Selma, Alabama—I am in a school gymnasium, staring at bleachers filled with kids. I have no idea why I’m here.
I don’t know why 140 students are staring at me. I don’t know why I have a microphone in my hand. I don’t know what I’m doing with my life.
I have spoken in a lot of schools in my time. Sometimes it goes well, sometimes it feels like having your soul sucked from your body.
Nevertheless, I am trying to deliver tales the best I can to these kids who are smarter than I am. But I’m struggling.
A few months ago, I told stories in a school in Lower Alabama. The children gathered into the gymnasium and stared at me for sixty minutes while I spoke. Not single child even blinked—not even when I told my top-shelf jokes.
But there was a little boy in the front row who listened with both ears. And I’ll never forget him. He laughed at everything I said. Even things that weren’t
He was 8 years old. He wore hunting boots, blue jeans, and a stained T-shirt. And even though I was a flop that day, he clapped like we were at Carnegie Hall.

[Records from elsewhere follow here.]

Relaxed point defects in Pt2TeSb3 (Pm)

Each is one defect in a periodic cell, named by the atoms that it adds and removes. Nearby atoms may have rearranged, and its site needn't be the most stable one. Unless it was free, the lattice is the bulk crystal's, which may come from another functional.

One interstitial H atom (HPt12Sb18Te6), relaxed in r2SCAN+rVV10 with the lattice free:
37
Lattice="-5.3429 -0.0051 6.4568 -10.7736 -0.0797 -0.1095 -5.4362 -12.5037 6.3896" pbc="T T T"
Te -4.227 -4.174 2.288
H -8.95 -3.036 2.6
Pt -13.386 -2.17 3.132
Pt -7.868 -1.98 3.218
Sb -6.614 -4.196 3.933
Sb -12.034 -4.283 3.996
Sb -11.888 -0.104 4.029
Sb -14.589 -10.508 5.5
Sb -14.643 -6.366 5.464
Sb -9.253 -6.326 5.513
Sb -14.579 -2.206 5.55
Sb -9.228 -10.47 5.554
Sb -9.16 -2.118 5.561
Pt -16.116 -12.578 6.314
Pt -16.149 -8.45 6.279
Pt -10.789 -8.396 6.313
Pt -10.741 -4.223 6.31
Pt -5.467 -4.216 6.283
Pt -10.686 -0.053 6.39
Sb -12.283 -6.302 7.139
Sb -12.278 -10.475 7.172
Sb -6.893 -10.437 7.221
Sb -6.952 -6.316 7.184
Sb -12.22 -2.132 7.197
Sb -6.841 -2.091 7.244
Te -15.272 -4.702 8.595
Te -14.951 -12.518 8.748
Te -14.952 -8.42 8.711
Te -9.587 -8.38 8.747
Te -9.568 -12.499 8.759
Pt -18.757 -10.516 9.553
Pt -13.362 -10.455 9.625
Pt -13.371 -6.333 9.585
Pt -8.061 -6.287 9.64
Sb -17.324 -8.42 10.402
Sb -11.84 -12.458 10.515
Sb -11.909 -8.377 10.479

Relaxed structures: In2Te3

Sheets with different numbers of (0001) layers were taken from layered In2Te3, stacked as in the bulk. Each sheet stands free in vacuum, and its atoms and in-plane lattice relaxed.

In2Te3 (R-3m), relaxed in PBE+D3(BJ) (VASP):
{"group": "R-3m", "cell": {"a": 4.287, "c": 28.238}, "sites": [["In", "6c", 0, 0, 0.4011], ["Te", "3a", 0, 0, 0], ["Te", "6c", 0, 0, 0.2115]]}

In2Te3 (R-3m), relaxed in r2SCAN+D4 (VASP):
{"group": "R-3m", "cell": {"a": 4.277, "c": 29.466}, "sites": [["In", "6c", 0, 0, 0.3998], ["Te", "3a", 0, 0, 0], ["Te", "6c", 0, 0, 0.2164]]}

In2Te3 (R-3m), relaxed in PBE+D4 (CP2K):
{"group": "R-3m", "cell": {"a": 4.298, "c": 28.47}, "sites": [["In", "6c", 0, 0, 0.4008], ["Te", "3a", 0, 0, 0], ["Te", "6c", 0, 0, 0.2122]]}

A sheet of In2Te3 (R-3m), 2 layers, relaxed in PBE+D3(BJ) (VASP):
10
Lattice="4.2665 0 0 -2.1332 3.6949 0 0 0 29.292" pbc="T T F"
Te 0 2.463 6.491
In 2.133 1.232 7.981
Te 0 0 9.991
In 0 2.463 11.861
Te 2.133 1.232 13.419
Te 0 0 15.873
In 0 2.463 17.431
Te 2.133 1.232 19.301
In 0 0 21.311
Te 0 2.463 22.801

A sheet of In2Te3 (R-3m), 2 layers, relaxed in PBE+D4 (CP2K):
10
Lattice="4.2676 0 0 -2.1338 3.6959 0 0 0 29.292" pbc="T T F"
Te 0 2.464 6.4
In 2.134 1.232 7.904
Te 0 0 9.916
In 0 2.464 11.806
Te 2.134 1.232 13.373
Te 0 0 15.919
In 0 2.464 17.486
Te 2.134 1.232 19.376
In 0 0 21.388
Te 0 2.464 22.892

A sheet of In2Te3 (R-3m), 3 layers, relaxed in r2SCAN+D4 (VASP):
15
Lattice="4.2672 0 0 -2.1336 3.6955 0 0 0 38.7042" pbc="T T F"
Te 0 2.464 6.057
In 2.134 1.232 7.525
Te 0 0 9.531
In 0 2.464 11.474
Te 2.134 1.232 12.973
Te 0 0 15.901
In 0 2.464 17.385
Te 2.134 1.232 19.352
In 0 0 21.319
Te 0 2.464 22.803
Te 2.134 1.232 25.731
In 0 0 27.23
Te 0 2.464 29.173
In 2.134 1.232 31.179
Te 0 0 32.647

A sheet of In2Te3 (R-3m), 3 layers, relaxed in PBE+D4 (CP2K):
15
Lattice="4.2758 0 0 -2.1379 3.703 0 0 0 38.7042" pbc="T T F"
Te 0 2.469 6.333
In 2.138 1.234 7.833
Te 0 0 9.842
In 0 2.469 11.733
Te 2.138 1.234 13.295
Te 0 0 15.88
In 0 2.469 17.419
Te 2.138 1.234 19.352
In 0 0 21.285
Te 0 2.469 22.824
Te 2.138 1.234 25.409
In 0 0 26.972
Te 0 2.469 28.863
In 2.138 1.234 30.871
Te 0 0 32.371

Relaxed structures: MnNiCl4

In MnNiCl4, one Ni atom in 4 was replaced by Li, Ga or Au. All runs used one cell of 24 atoms, in which the atoms and the lattice relaxed.

Li substituting for Ni in MnNiCl4 (Cmmm), 1 in 4, spin-polarized, relaxed in PBE (VASP):
{"group": "Immm", "cell": {"a": 8.247, "b": 8.437, "c": 14.425}, "sites": [["Cl", "4g", 0, 0.1882, 0], ["Cl", "4h", 0, 0.1989, 0.5], ["Cl", "8l", 0, 0.1984, 0.2456], ["Cl", "8m", 0.1883, 0.5, 0.3748], ["Cl", "8m", 0.1984, 0.5, 0.1305], ["Li", "2d", 0, 0.5, 0], ["Mn", "4i", 0, 0, 0.1255], ["Mn", "4i", 0, 0, 0.3743], ["Ni", "2b", 0, 0.5, 0.5], ["Ni", "4j", 0, 0.5, 0.2481]]}

Ga substituting for Ni in MnNiCl4 (Cmmm), 1 in 4, spin-polarized, relaxed in PBE (VASP):
{"group": "Immm", "cell": {"a": 8.412, "b": 8.523, "c": 14.402}, "sites": [["Cl", "4g", 0, 0.2009, 0], ["Cl", "4h", 0, 0.198, 0.5], ["Cl", "8l", 0, 0.1981, 0.2526], ["Cl", "8m", 0.1861, 0.5, 0.1256], ["Cl", "8m", 0.1899, 0.5, 0.3756], ["Ga", "2d", 0, 0.5, 0], ["Mn", "4i", 0, 0, 0.1304], ["Mn", "4i", 0, 0, 0.3769], ["Ni", "2b", 0, 0.5, 0.5], ["Ni", "4j", 0, 0.5, 0.2535]]}

Au substituting for Ni in MnNiCl4 (Cmmm), 1 in 4, spin-polarized, relaxed in PBE (VASP):
{"group": "Immm", "cell": {"a": 8.261, "b": 8.444, "c": 14.718}, "sites": [["Au", "2d", 0, 0.5, 0], ["Cl", "4g", 0, 0.1898, 0], ["Cl", "4h", 0, 0.1975, 0.5], ["Cl", "8l", 0, 0.2015, 0.2483], ["Cl", "8m", 0.1897, 0.5, 0.3769], ["Cl", "8m", 0.2002, 0.5, 0.137], ["Mn", "4i", 0, 0, 0.1261], ["Mn", "4i", 0, 0, 0.372], ["Ni", "2b", 0, 0.5, 0.5], ["Ni", "4j", 0, 0.5, 0.255]]}
Relaxed structures: MgAl2Se4

In MgAl2Se4, a fraction x of the Al atoms was replaced by In. Every composition used one cell of 14 atoms with 4 of these sites, and the atoms and the lattice relaxed.

MgAl2Se4 (Fd-3m), relaxed in r2SCAN (our DFT code):
{"group": "Fd-3m", "origin": 2, "cell": {"a": 10.759}, "sites": [["Al", "16d", 0, 0, 0.5], ["Mg", "8a", 0.125, 0.125, 0.125], ["Se", "32e", 0.0114, 0.0114, 0.7386]]}

MgAl2Se4 (Fd-3m), relaxed in optB86b-vdW (VASP):
{"group": "Fd-3m", "origin": 2, "cell": {"a": 10.787}, "sites": [["Al", "16d", 0, 0, 0.5], ["Mg", "8a", 0.125, 0.125, 0.125], ["Se", "32e", 0.0113, 0.0113, 0.7387]]}

Mg2Al3InSe8 (R-3m), relaxed in PBEsol (our DFT code):
{"group": "R-3m", "cell": {"a": 7.635, "c": 19.079}, "sites": [["Al", "9e", 0, 0.5, 0], ["In", "3b", 0, 0, 0.5], ["Mg", "6c", 0, 0, 0.1262], ["Se", "6c", 0, 0, 0.2614], ["Se", "18h", 0.0218, 0.5109, 0.2593]]}

Mg2Al3InSe8 (R-3m), relaxed in HSE06 (VASP):
{"group": "R-3m", "cell": {"a": 7.646, "c": 19.096}, "sites": [["Al", "9e", 0, 0.5, 0], ["In", "3b", 0, 0, 0.5], ["Mg", "6c", 0, 0, 0.1258], ["Se", "6c", 0, 0, 0.2614], ["Se", "18h", 0.0223, 0.5111, 0.2592]]}

MgAlInSe4 (Imma), relaxed in PBEsol (our DFT code):
{"group": "Imma", "cell": {"a": 7.695, "b": 7.839, "c": 11.069}, "sites": [["Al", "4d", 0.25, 0.25, 0.75], ["In", "4a", 0, 0, 0], ["Mg", "4e", 0, 0.25, 0.3735], ["Se", "8h", 0, 0.0281, 0.7524], ["Se", "8i", 0.2416, 0.25, 0.9813]]}

MgAlInSe4 (Imma), relaxed in optB86b-vdW (VASP):
{"group": "Imma", "cell": {"a": 7.747, "b": 7.882, "c": 11.14}, "sites": [["Al", "4d", 0.25, 0.25, 0.75], ["In", "4a", 0, 0, 0], ["Mg", "4e", 0, 0.25, 0.3736], ["Se", "8h", 0, 0.0273, 0.752], ["Se", "8i", 0.2426, 0.25, 0.9815]]}

MgAlInSe4 (Imma), relaxed in HSE06 (VASP):
{"group": "Imma", "cell": {"a": 7.716, "b": 7.851, "c": 11.076}, "sites": [["Al", "4d", 0.25, 0.25, 0.75], ["In", "4a", 0, 0, 0], ["Mg", "4e", 0, 0.25, 0.3742], ["Se", "8h", 0, 0.028, 0.7525], ["Se", "8i", 0.2411, 0.25, 0.9814]]}

Mg2AlIn3Se8 (R-3m), relaxed in PBEsol (our DFT code):
{"group": "R-3m", "cell": {"a": 7.906, "c": 19.218}, "sites": [["Al", "3a", 0, 0, 0], ["In", "9d", 0, 0.5, 0.5], ["Mg", "6c", 0, 0, 0.3754], ["Se", "6c", 0, 0, 0.2423], ["Se", "18h", 0.0294, 0.5147, 0.7471]]}

Mg2AlIn3Se8 (R-3m), relaxed in HSE06 (VASP):
{"group": "R-3m", "cell": {"a": 7.922, "c": 19.264}, "sites": [["Al", "3a", 0, 0, 0], ["In", "9d", 0, 0.5, 0.5], ["Mg", "6c", 0, 0, 0.3752], ["Se", "6c", 0, 0, 0.2423], ["Se", "18h", 0.0294, 0.5147, 0.7473]]}

MgIn2Se4 (Fd-3m), relaxed in optB86b-vdW (VASP):
{"group": "Fd-3m", "origin": 2, "cell": {"a": 11.37}, "sites": [["In", "16d", 0, 0, 0.5], ["Mg", "8a", 0.125, 0.125, 0.125], ["Se", "32e", 0.0069, 0.0069, 0.7431]]}

Relaxed crystal structures

NbVC (P3m1), relaxed in r2SCAN:
{"group": "P3m1", "cell": {"a": 3.017, "c": 4.756}, "sites": [["Nb", "1a", 0, 0, 0], ["V", "1b", "1/3", "2/3", 0.498], ["C", "1c", "2/3", "1/3", 0.7222]]}

TiV3Zn2C2 (P3m1), relaxed in r2SCAN:
{"group": "P3m1", "cell": {"a": 2.935, "c": 13.126}, "sites": [["Ti", "1a", 0, 0, 0], ["V", "1a", 0, 0, 0.336], ["V", "1b", "1/3", "2/3", 0.5001], ["V", "1b", "1/3", "2/3", 0.8268], ["Zn", "1a", 0, 0, 0.6635], ["Zn", "1b", "1/3", "2/3", 0.1714], ["C", "1c", "2/3", "1/3", 0.4182], ["C", "1c", "2/3", "1/3", 0.908]]}

TiV3Ga2C2 (P3m1), relaxed in r2SCAN:
{"group": "P3m1", "cell": {"a": 2.945, "c": 12.966}, "sites": [["Ti", "1a", 0, 0, 0], ["V", "1a", 0, 0, 0.3321], ["V", "1b", "1/3", "2/3", 0.4998], ["V", "1b", "1/3", "2/3", 0.8227], ["Ga", "1a", 0, 0, 0.6611], ["Ga", "1b", "1/3", "2/3", 0.1706], ["C", "1c", "2/3", "1/3", 0.4156], ["C", "1c", "2/3", "1/3", 0.9072]]}

VCrC (P21212), relaxed in r2SCAN:
{"group": "P2_12_12", "cell": {"a": 4.405, "b": 4.938, "c": 5.65}, "sites": [["V", "4c", 0.2324, 0.1768, 0.1405], ["Cr", "4c", 0.2437, 0.6739, 0.3669], ["C", "2a", 0, 0, 0.8712], ["C", "2b", 0, 0.5, 0.6179]]}

Relaxed structures: HfW2TiO8

In HfW2TiO8, a fraction x of the W atoms was replaced by Mo. Every composition used one cell of 12 atoms with 2 of these sites, and the atoms and the lattice relaxed.

HfW2TiO8 (P2/m), unstable to distortion according to a learned potential, relaxed in PBEsol (VASP):
{"group": "P2/m", "cell": {"a": 4.812, "b": 2.928, "c": 9.631, "beta": 91.46}, "sites": [["Hf", "1g", 0.5, 0, 0.5], ["O", "2m", 0.1901, 0, 0.6484], ["O", "2m", 0.2175, 0, 0.148], ["O", "2n", 0.2924, 0.5, 0.9015], ["O", "2n", 0.2944, 0.5, 0.3925], ["Ti", "1d", 0.5, 0, 0], ["W", "2n", 0.0044, 0.5, 0.7605]]}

When storytime was over, I wanted to hide beneath a rock and only come out for Christmas dinner. But before I could leave the gymnasium, the kid came galloping toward me.
“Hey!” he said. “I wanna shake your hand, man!”
His hand was clammy, he was missing two front teeth, and he was as cute as a duck in a hat.
He said, “How do I be a storyteller guy like you? Is it hard to learn? I wanna do what you do.”
The truth is, I don’t actually know how to tell stories, I just pretend to. Furthermore, I don’t know why anyone would listen to them.